13 Pyatthat
The multi-tiered pyatthat (Sans.> prasada)is the most distinctive shape in Burmese architecture – three, five or seven tapering, square, hip roofs or boums (Sans.> bhumi, earth, level, cf. Bhumija) separated by box-like, half-stories or lebaws and crowned by a stupa-like aedicule as its hti or finial These alternating layers often consist of a padma or lotus molding, comparable with a kapota eave, alternating with a vyalamala-like course of joists, similar to the gala shrine recesses of Karnata Dravida temples, together approximating the tiers of Kadamba shikhara.
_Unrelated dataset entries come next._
In-site Ti (Ti_In) in silver indium disulfide in P3m1 (site fraction 1/9) was studied in DFT (PBEsol), where its a-axis lattice constant equals 4.071 angstrom, its unit cell dimension c equals 6.639 angstrom, its average distance from the impurity site to the 4 nearest atoms equals 2.328 angstrom and its per-atom volume change ΔV/V0 equals -1.227 %.

lithium nitrate in R-3c was studied in HSE06@PBE, where its calculated largest eigenvalue gap in the neighborhood of the Fermi level equals 5.308 eV and its calculated energy gap between occupied and unoccupied states equals 5.308 eV.

Within DFT (PBE), In-site Si (Si_In) (next to 1 S and 3 Te) in In2Te2S in Cm (site fraction 1/12) is found to have a substitution energy E_sub of 1.15 eV.

Within optB88-vdW, wurtzite magnesium selenide(11-20) surface (8.4 Å slab) (remark: doubtful: it includes the strain energy of another functional's geometry) is found to have a surface energy of 0.60 J/m2.

Within DFT (PBEsol), a neutral Li interstitial in Ba2LaTaO6 in R-3 (30-atom cell, from the pure elements) (remark: doubtful: it includes the strain energy of another functional's geometry) is found to have a ΔEf of 1.52 eV.

ordered W0.5Mo0.5Ge0.5Si1.5(010) surface in Amm2 (9.2 Å slab) was studied in DFT (PBE), where its WF equals 4.31 eV.

Ti-site Al (Al_Ti) in titanium(IV) oxide in P6222 (site fraction 1/9) was studied in PET-OMat-S (machine-learned potential), where its substitution energy E_sub equals 2.40 eV.

P-site Si (Si_P) in Na3As-type trisodium phosphide (site fraction 1/6) was studied in DFT (PBEsol), where its net spin magnetisation per cell equals 1 μ_B and its maximum site-projected spin moment equals 0.158 μ_B.

A 2D sheet of ordered Sn0.25Si0.75SSe was studied in DFT (PBE) (remark: doubtful), where its conduction band minimum below the vacuum level equals 5.77 eV.

Within DFT-LDA, a 2D sheet of CuSnO2 in P4mm (4 monolayers) is found to have a DOS(EF) of 0.371 states/eV per atom.

Within WC, α-cristobalite-like carbon dioxide(001) surface (9.9 Å slab) is found to have a surface energy of -0.15 J/m2.

Within DFT (PBEsol), NiCoFe2 in P4/mmm is found to have an average volume per atom of 11.0 Å3/atom.

Within DFT (PBEsol), BaMoP2O8 in C2/m is found to have a net magnetic moment μ of 0.17 μ_B/atom.

Within r2SCAN+rVV10, a 2D sheet of BiLaO2I2 in P4mm (1L) is found to have an energy of cleavage of 0.28 J/m2.

Within vdW-DF-cx, rhodium monogermanide(001) surface in Pnma (6.5 Å slab) is found to have a WF of 4.82 eV.

Ni4MgS6 in R-3 was studied in DFT (PBEsol), where its E_form equals -0.50 eV/atom.

Within DFT (PBE), a 2D sheet of ordered Mo0.5W0.5S2 is found to have a conduction band minimum below the vacuum level of 3.96 eV.

Within DFT (PBE), Sn3Cd3Ni2Ag2 in Pm is found to have a theoretical density of 8.296 g/cm3, a mean nearest-neighbor separation of 2.702 angstrom, an a-axis lattice constant of 5.546 angstrom, a length of lattice vector b of 4.530 angstrom, a unit cell dimension c of 8.178 angstrom and a conventional unit cell angle β of 90.22 deg.

ordered PbTe0.25S0.25Se0.5 in I4/mmm was studied in DFT (PBEsol), where its G_Hill equals 28.62 GPa, its E_Hill equals 72.51 GPa, its largest normal-mode wavenumber at the simulation cell's Brillouin-zone center equals 182.5 1/cm, its Poisson's ratio νH in the Hill approximation equals 0.267, its longitudinal wave speed cL in a polycrystal equals 3.319 km/s and its shear sound speed (polycrystalline) equals 1.871 km/s.

Within PBE0@PBE, the (11-20) surface of ferroelectric LiTaO3 in R3c (10.3 Å film) is found to have a calculated energy gap of 6.00 eV. As measured, bulk LiTaO3 (R3c) has a band gap of 4.7 eV.

rhombohedral Bi in R-3m was studied in DFT-LDA (remark: doubtful), where its N(E) within ~0.4 eV of EF equals 0.204 states/eV per atom.

Al3Cu4AgPt2(010) surface in Cm (6.3 Å slab) was studied in DFT (r2SCAN), where its N(E) within ~0.2 eV of EF equals 0.438 states/eV per atom.

Ir6MoTi5 in Pm was studied in DFT (r2SCAN), where its N(E) within ~0.4 eV of EF equals 0.593 states/eV per atom.

Within SevenNet-0 (machine-learned potential), V3NbO8 in P2/m is found to have an average volume per atom of 11.0 Å3/atom.

CSi4 in C2/m was studied in DFT (PBEsol), where its N(E) within ~0.2 eV of EF equals 0.105 states/eV per atom.

orthorhombic platinum monosilicide(001) surface (14.8 Å slab) was studied in DFT (PBE), where its WF equals 4.75 eV. In experiments on PtSi (Pnma), the work function is 5.4 eV (300 K).

Within WC, TaTiSi4 in P21/m is found to have an E_form of -0.50 eV/atom.

Within DFT (PBEsol), SrBa2Si6 in P-3m1 is found to have a lowest Γ-point phonon frequency excluding acoustic modes (imaginary reported as negative) of 65.16 1/cm.

A 2D sheet of SnCdI3Br in Cm (1L) was studied in rev-vdW-DF2, where its calculated Eg^dir equals 2.258 eV.

D022 vanadium trialuminide(100) surface (3.8 Å slab) was studied in DFT (r2SCAN), where its WF equals 4.46 eV.

A neutral missing As atom (v_As) (next to 1 Ga and 3 In) in ordered In0.75Ga0.25P0.5As0.5 in Pm (supercell of 32 atoms) was studied in DFT (PBE) (remark: doubtful), where its net spin magnetisation per cell equals 0.328 μ_B and its maximum site-projected spin moment equals 0.073 μ_B.

Sn-site P (P_Sn) in inverse perovskite SnSr3O (site fraction 1/7) was studied in DFT (PBEsol), where its substitution energy E_sub equals 0.40 eV.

A pyatthat has a similar stepped profile as the terraces of a Bagan kyu/gyi or temple, as well as the uni-aedicular talas of a Khmer prasat’s shikhara and the multi-aedicular talas of a Karnata Dravida vimana’s superstructure. It is also used to depict the serried palaces of the Buddhist, Tusita heaven on the slopes of Mt. Sumeru (Meru,) for example, on pediments, door surrounds and windows where its boums protrude from behind the garlands of a torana arch with flame-like, vertical leaves or blades. Thus the extrados of a pyatthat arch represents the slopes of Mt. Meru and resembles the talas of a vimana lined with the shrines or palaces of devas; its intrados frames an opening in this “temple mountain” analogous to a chaitya-griha cave temple or garbhagriha. Since a pyatthat is the Burmese form of a “pagoda,” this could suggest that the multi-tala Karnata Dravida vimana and Khmer prasat contributed something to the evolution of this seminal form, not just the “umbrellas of honor” rising above a zedi or stupa, usually cited as its provenance.